• **INSTRUCTIONS FOR THE TASK**
Using the text about self-celebration in the British arts, answer these questions.
1. To what place and period did James Purnell compare the renaissance he said was under way in Britain?
2. How long is the campaign of the arts that was launched eight years after the dome fiasco?
3. What have the puritanical British been discovering for decades?

• **TEXT UNDER STUDY**

Nowhere is it suggested that the era of British boosterism that is crashing to its close in the City might have any counterpart in our galleries, theatres, fiction, films or television. At the start of the year of the shrivelling pound, James Purnell, then our culture secretary, said that in Britain a renaissance comparable to 15th-century Italy was under way: “This is not an overstatement, it’s exactly true.”
Governments and arts persons have a penchant for self-celebration that borders on the manic. Eight years after the dome fiasco, we have launched a four-year campaign of the arts. Partly this euphoria reflects our economic success, much of it now exposed as hollow, partly it is a genuine quickening in cultural life, but mainly it is temperamental.
For decades the puritanical British have been discovering sensuality in all its forms, and are mightily excited about it. Good things have come of this late maturation, and our loosening up would be an unqualified plus, were it not for our apparent conviction that in sex, food and the arts we are doing things nobody has done before, at which the world will wonder five centuries from now.

• **SOURCE DATA**
According to ML-r²SCAN+rVV10 with HSE06 band edges, the TiAl(101)/KCl(110) interface has an n-SBH of 1.6 eV.

At the ML-r2SCAN meta-GGA level, a solid solution of arsenic in titanium at a temperature of 750 K shows a free energy change per solute atom on segregation from the bulk to grain boundaries of -0.5 eV.

At the ML-r²SCAN with HSE06 band edges level, cobalt at the zinc position in ZnCdS2 (space group Pmc21, orthorhombic) (at the allowed chemical potentials that minimize its formation energy) (remark: further charges may be stable) shows an energy of defect formation with the Fermi level at the gap centre of 0.1 eV.

At the ML-r2SCAN meta-GGA level, Cu2ZrSb2O4Se2 (space group I4/mmm) shows a predicted bandgap energy of 0.2 eV.

According to ML-r2SCAN meta-GGA, RhIrGa4 (space group Pnma, orthorhombic) has an ωp of 4.3 eV.

According to ML-r2SCAN meta-GGA, the NiTa(111) surface (space group Cmmm, orthorhombic) has a work function Φ of 4.6 eV.

At the ML-r2SCAN meta-GGA level, crystalline HfMo on amorphous HfO2 (remark: a learned potential made the glass) shows a work per unit area to separate the interface without relaxation of 3.7 J/m^2.

According to ML-r²SCAN+rVV10, melt-quenched amorphous Sb0.48S0.38Ag0.14 (remark: a learned potential made the glass) has a dens. of 5.3 g/cm³.

At the ML-r2SCAN meta-GGA level, Cu2RbPSe4 (space group P3121, trigonal) shows an effective mass of electrons of 0.4 m_e.

According to ML-r²SCAN+rVV10, a neutral Te vacancy in Bi3Te (space group Cmcm) (Te-rich) has a formation energy E_f of 1.0 eV.

At the ML-DD-r²SCANH with spin-orbit coupling level, ReBaTe3 (space group I4/m, tetragonal) shows a predicted bandgap energy of 0.9 eV.

At the ML-r2SCAN meta-GGA level, GaInAg2S4 (space group P1, triclinic) shows an optical dielectric constant calculated with r2SCAN of 6.3.

At the ML-DFT (PBEsol) level, Sn2CuHf6 (space group P-62m, hexagonal) shows a ρ(300 K) of 47 μΩ-cm.

According to ML-r²SCAN with hybrid band edges, after melting in r²SCAN, the Si/amorphous Sc0.6Ge0.4O1.7 interface (remark: this method failed a lab check) has a CBO (Sc0.6Ge0.4O1.7 relative to Si) of 1.2 eV.

According to ML-r²SCAN+rVV10, the RhTaTe4 bilayer (remark: this method failed a lab check) has a W_sep of 0.36 J/m^2.

At the ML-r2SCAN meta-GGA level, Ag5Ba2Ge3 (space group P-4m2, tetragonal) shows a predicted bandgap energy of 0.0 eV.

At the ML-HSE06+SOC level, a GaN/InxAl1−xN (x = 0.125) heterostructure, strained to Al0.3125Ga0.6875N (0001) (remark: this method failed a lab check) shows a CBO (In0.125Al0.875N relative to GaN) of 0.6 eV.

At the ML-r2SCAN meta-GGA level, In2Ga3Co24Ge5Rh16 (space group R-3m, rhombohedral) shows a predicted bandgap energy of 0.0 eV.

At the ML-r2SCAN meta-GGA level, Sr4AtH2ClO12 (space group R3, rhombohedral) shows a valence-band hole effective mass of 9 m_e.

At the ML-r2SCAN meta-GGA level, VPF (space group P63mc, hexagonal) shows a predicted bandgap energy of 0.0 eV.

According to ML-r2SCAN meta-GGA, FeYCaAsO6 (space group P21, monoclinic) has an enthalpy of formation of -2.5 eV atom⁻¹.

According to ML-r2SCAN meta-GGA, Ru2USi2 (space group I4/mmm, tetragonal) has an enthalpy of formation of -0.8 eV atom⁻¹.

According to ML-r2SCAN meta-GGA, PbLi3 (space group P63/mmc) has a predicted bandgap energy of 0.0 eV.

According to ML-r²SCAN+rVV10, the YO(OH) bilayer (remark: this method failed a lab check) has a W_sep of 0.67 J/m^2.

According to ML-r²SCAN+U and HSE06, InGaFeMo2F12 (space group C2) has an εs of 10.

At the ML-r²SCAN and r²SCAN+rVV10 level, BiAg2YS4 (space group Aea2, orthorhombic) shows an εs of 38.

According to an ML model of the study of a defect (r²SCAN, against HSE06's band edges), interstitial Cu in Cd5ZnO6 (space group C2/m) (remark: further charges may be stable) has a ΔEf of the defect at midgap under optimal growth conditions for its formation of 0.6 eV.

• **TASK RESPONSE**
1. 15th-century Italy.
2. Four years.
3. Sensuality in all its forms.